According to Kant, the original contract, which ought to be the foundation of every civil state, does not have to "actually exist as a fact." It suffices that the laws of a civil state are such that people would agree to them under conditions in which the requirements of freedom, equality, and independence obtain. Laws that accord with this original contract would then, Kant claims, give all members of society the right to reach any degree of rank that they could earn through their labor, industry, and good fortune. Thus the equality demanded by the original contract would not, in Kant's view, exclude a considerable amount of economic liberty.
The Kantian ideal of a hypothetical contract as the moral foundation for a welfare liberal conception of justice was further developed by John Rawls (1921–2002) in A Theory of Justice (1971) and in Justice as Fairness: A Restatement (2001). Rawls, like Kant, argues that principles of justice are those principles that free and rational persons who are concerned to advance their own interests would accept in an initial position of equality. Yet Rawls goes beyond Kant by interpreting the conditions of his "original position" to explicitly require a "veil of ignorance." This veil of ignorance, Rawls claims, has the effect of depriving persons in the original position of the knowledge they would need to advance their own interests in ways that are morally arbitrary.

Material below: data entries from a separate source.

First-principles data

crystal & space group & system & method & result \\
\hline
In$_6$P$_2$AsSb$_3$ & No. 6 & Bi replacing Sb (site 3 of 3), 1 out of 6 & r²SCAN & substitution energy E$_{sub}$ 0.45 eV \\
Ru$_2$RhAl$_3$ (10$\bar{1}$0) & No. 164 & thickness t = 14.6 Å & HSE & theoretical band gap E$_g$ 0.00 eV \\
Mg$_4$Pd$_3$ & No. 148 & Ag replacing Pd, 1 out of 12 & r²SCAN & substitution energy E$_{sub}$ 1.02 eV \\
Cd2Zn5Te7 & P1 & Bi substituting for Te (site 7 of 7), 1 in 14 & r²SCAN & theoretical width of the largest electronic gap close to E$_F$ 1.159 eV; theoretical energy of the lowest unoccupied state relative to the highest occupied state 0.000 eV \\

According to Rawls, the principles of justice that would be derived in the original position are the following:
- Each person has the same indefeasible claim to a fully adequate scheme of equal basic liberties, which scheme is compatible with the same scheme of liberties for all; and
- Social and economic inequalities are to satisfy two conditions: First they are to be attached to offices and positions open to all under conditions of fair equality of opportunity; second, they are to be to the greatest benefit of the least advantaged members of society (the difference principle).
Rawls holds that these principles of justice would be chosen in the original position because persons so situated would find it reasonable to follow the conservative dictates of the "maximin strategy" and maxi mize the min imum, thereby securing for themselves the highest minimum payoff and because these principles express an ideal of reciprocity.
Rawls's defense of a welfare liberal conception of justice has been challenged in a variety of ways. Some critics endorse his contractual approach while disagreeing with him over what principles of justice would be derived from it. These critics usually attempt to undermine the use of a maximin strategy in the original position. Other critics, however, have found fault with the contractual approach itself. Libertarians, for example, challenge the moral adequacy of the very ideal of contractual fairness because it conflicts with their ideal of liberty.
This second challenge to the ideal of contractual fairness is potentially more damaging because, if valid, would force its supporters to embrace some other political ideal. The challenge, however, would fail if the libertarian ideal of liberty, when correctly interpreted, can be shown to lead to much the same practical requirements as are usually associated with the welfare liberal ideal of contractual fairness.